■ **ASSIGNMENT 1**
According to the text on oilfield techniques, in what year was the reservoir discovered?
■ **ASSIGNMENT 2**
Check each statement against the text on oilfield techniques. Reply yes if it agrees or no if it does not, and quote the deciding words exactly. (a) Water flooding began in the same year as first production. (b) The waterflood facilities are designed to deliver seawater that has been filtered and deoxygenated. (c) Six high-pressure injection water pumps are working at any time.

■ **PROVIDED PASSAGE**
· · ·

We practice a number of placement and diversion techniques, that include:
MECHANICAL METHODS
CHEMICAL DIVERTER TECHNIQUES
DIVERSION OF FLUIDS
PUMPING STRATEGY
Many of these techniques are not used in isolation. For example in long horizontal sections, our team will utilise a combination of the above methods, like coiled tubing for placement in conjunction with foamed fluids for diversion.
Hydraulic Fracturing
Hydraulic fracture stimulation has been a hotly debated topic for over a decade. Small or isolated cases are often deemed too expensive, risky and complex.
However, over the last few years technological advances, around operational efficiency, has led to a renaissance of sorts. Initially, this has been seen at onshore source rock reservoirs predominantly in North America. It is worth noting that such onshore advances cannot be automatically transferred to offshore extraction due to complex logistics, limited space, and environmental constraints. April 2016 marked a historic moment in our history where we completed the world’s first offshore multi-stage proppant fractured horizontal well, that specifically targeted a tight carbonate source rock reservoir. This was one of the largest and most complex offshore stimulation jobs ever attempted. We achieved this whilst limiting environmental impact utilising a closed loop system transporting flow-back fluids directly to our offshore production facility.
Waterflood
Waterflooding is the most widely used fluid injection process in the oilfield, as it’s a cost-effective and proven technique for increasing oil recovery.
Historical Background
The reservoir was discovered in 1967, followed by development and first production in 1970. Water flooding began in 1974 based on injection wells patterned as radial-oriented spokes and peripherally at the oil-water contact.
Functional Description
Our waterflood facilities are designed to deliver filtered, deoxygenated seawater under sufficient pressure to facilitate secondary oil recovery. The total throughput of our waterflood facilities is running through four parallel trains. Pressurised processed seawater is injected into reservoirs through water injection wells in satellite platforms.
At any time four high-pressure injection water pumps are working. These pumps discharge high-pressure water to a distribution header linking four trunk lines via a subsea pipe network to wellhead platforms.
The process is inter-tie at lift pump discharge, sand filter discharge, Vacuum tower outlet and Primary booster discharge to operate the plants independently in Single Mode or as one plant in Duel Mode.
Drill the well on Simulator Training at Maersk Training facilities, DWC
The company drilling team worked together with MAERSK training technical instructors, on a specially developed programme, as part of the ‘Team T03 well 8-1/2” section drill-the-well-on-simulator training’: The DS-6000 simulator has been set up to mimic the NMOB surface set up, including the add-on MPD equipment allowing early kick detection and application of a surface back pressure) and the actual/planned T03 well parameters. The combined offshore crew (Noble senior drilling crew, Weatherford MPD Operators, Schlumberger Geoservices Mud loggers, drilling engineers and our MOB drilling personnel) have gone through an extensive programme including practical exercises to prepare for all possible eventualities, to apply correct HPHT procedures and to react swiftly to well control situations and test team communication. The 8-1/2” hole section on Team T03 presents several challenges, the well features true wildcat sections, where pore pressure uncertainty exists and potential pressure ramps may be experienced.

· · ·

■ **PROVIDED DATA**
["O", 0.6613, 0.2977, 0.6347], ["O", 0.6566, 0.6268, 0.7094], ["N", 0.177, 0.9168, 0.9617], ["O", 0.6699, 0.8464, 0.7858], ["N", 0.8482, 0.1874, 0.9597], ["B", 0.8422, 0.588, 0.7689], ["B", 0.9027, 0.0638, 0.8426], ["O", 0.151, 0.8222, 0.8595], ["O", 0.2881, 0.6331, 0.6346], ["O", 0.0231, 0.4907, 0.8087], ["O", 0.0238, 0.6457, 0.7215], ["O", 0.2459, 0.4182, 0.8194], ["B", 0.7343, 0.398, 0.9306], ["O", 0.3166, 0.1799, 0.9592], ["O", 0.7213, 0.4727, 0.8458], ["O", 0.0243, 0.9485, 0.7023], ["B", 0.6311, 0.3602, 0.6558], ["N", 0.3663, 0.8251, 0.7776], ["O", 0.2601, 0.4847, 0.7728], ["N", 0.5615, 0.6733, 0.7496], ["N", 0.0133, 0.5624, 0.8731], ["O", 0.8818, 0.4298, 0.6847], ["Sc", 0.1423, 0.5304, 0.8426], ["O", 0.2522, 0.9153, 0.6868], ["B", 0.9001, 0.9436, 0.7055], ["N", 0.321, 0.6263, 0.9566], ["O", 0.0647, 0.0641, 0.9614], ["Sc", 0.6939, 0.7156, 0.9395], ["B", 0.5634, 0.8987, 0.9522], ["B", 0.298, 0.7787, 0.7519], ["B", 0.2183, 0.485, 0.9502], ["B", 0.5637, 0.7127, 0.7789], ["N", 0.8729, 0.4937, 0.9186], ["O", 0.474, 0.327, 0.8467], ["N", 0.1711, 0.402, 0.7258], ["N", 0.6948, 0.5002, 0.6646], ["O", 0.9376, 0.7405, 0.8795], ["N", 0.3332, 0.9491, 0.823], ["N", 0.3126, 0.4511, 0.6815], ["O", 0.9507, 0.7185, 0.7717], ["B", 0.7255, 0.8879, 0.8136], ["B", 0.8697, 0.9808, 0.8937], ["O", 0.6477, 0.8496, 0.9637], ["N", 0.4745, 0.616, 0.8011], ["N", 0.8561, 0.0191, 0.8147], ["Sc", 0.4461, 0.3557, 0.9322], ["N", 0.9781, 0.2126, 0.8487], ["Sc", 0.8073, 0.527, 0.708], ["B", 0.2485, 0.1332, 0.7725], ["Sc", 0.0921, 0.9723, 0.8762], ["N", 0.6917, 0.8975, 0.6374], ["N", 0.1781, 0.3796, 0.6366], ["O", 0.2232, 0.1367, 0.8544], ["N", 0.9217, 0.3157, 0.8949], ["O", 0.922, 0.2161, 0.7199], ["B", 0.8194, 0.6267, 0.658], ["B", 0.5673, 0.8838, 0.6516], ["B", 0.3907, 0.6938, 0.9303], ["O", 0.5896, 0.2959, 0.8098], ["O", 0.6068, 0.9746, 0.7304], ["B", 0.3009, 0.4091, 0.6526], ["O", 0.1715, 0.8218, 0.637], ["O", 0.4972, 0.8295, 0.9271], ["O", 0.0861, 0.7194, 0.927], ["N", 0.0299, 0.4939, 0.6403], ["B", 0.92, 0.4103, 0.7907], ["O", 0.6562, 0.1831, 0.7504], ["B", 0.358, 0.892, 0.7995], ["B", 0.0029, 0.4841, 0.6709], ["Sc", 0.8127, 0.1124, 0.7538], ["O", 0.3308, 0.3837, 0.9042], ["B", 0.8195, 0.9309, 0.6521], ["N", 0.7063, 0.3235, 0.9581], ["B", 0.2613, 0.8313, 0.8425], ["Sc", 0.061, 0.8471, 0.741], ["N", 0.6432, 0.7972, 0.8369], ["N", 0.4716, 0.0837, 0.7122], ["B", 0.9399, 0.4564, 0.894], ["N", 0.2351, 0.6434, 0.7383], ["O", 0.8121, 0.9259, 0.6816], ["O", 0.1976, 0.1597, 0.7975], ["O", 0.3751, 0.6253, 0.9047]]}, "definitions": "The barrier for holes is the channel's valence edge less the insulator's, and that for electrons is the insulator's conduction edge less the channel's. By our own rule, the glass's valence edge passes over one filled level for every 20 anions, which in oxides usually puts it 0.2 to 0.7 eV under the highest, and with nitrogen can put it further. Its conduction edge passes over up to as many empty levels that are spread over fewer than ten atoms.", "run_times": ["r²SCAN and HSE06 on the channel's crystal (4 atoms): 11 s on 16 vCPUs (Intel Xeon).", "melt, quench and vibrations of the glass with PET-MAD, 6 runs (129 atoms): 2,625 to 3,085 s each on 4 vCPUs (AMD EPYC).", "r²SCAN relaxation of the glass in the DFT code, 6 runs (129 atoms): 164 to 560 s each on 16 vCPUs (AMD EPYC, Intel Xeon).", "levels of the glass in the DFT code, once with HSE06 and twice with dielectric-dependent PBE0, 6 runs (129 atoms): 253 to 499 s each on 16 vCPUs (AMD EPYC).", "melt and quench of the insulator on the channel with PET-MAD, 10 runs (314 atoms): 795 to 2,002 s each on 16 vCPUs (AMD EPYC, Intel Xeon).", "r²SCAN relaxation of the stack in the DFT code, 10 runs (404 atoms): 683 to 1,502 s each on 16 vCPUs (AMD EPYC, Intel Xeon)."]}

· · ·

■ **TASK SOLUTION 1**
1967

■ **TASK SOLUTION 2**
(a) No: "first production in 1970. Water flooding began in 1974"
(b) Yes: "designed to deliver filtered, deoxygenated seawater"
(c) No: "At any time four high-pressure injection water pumps are working."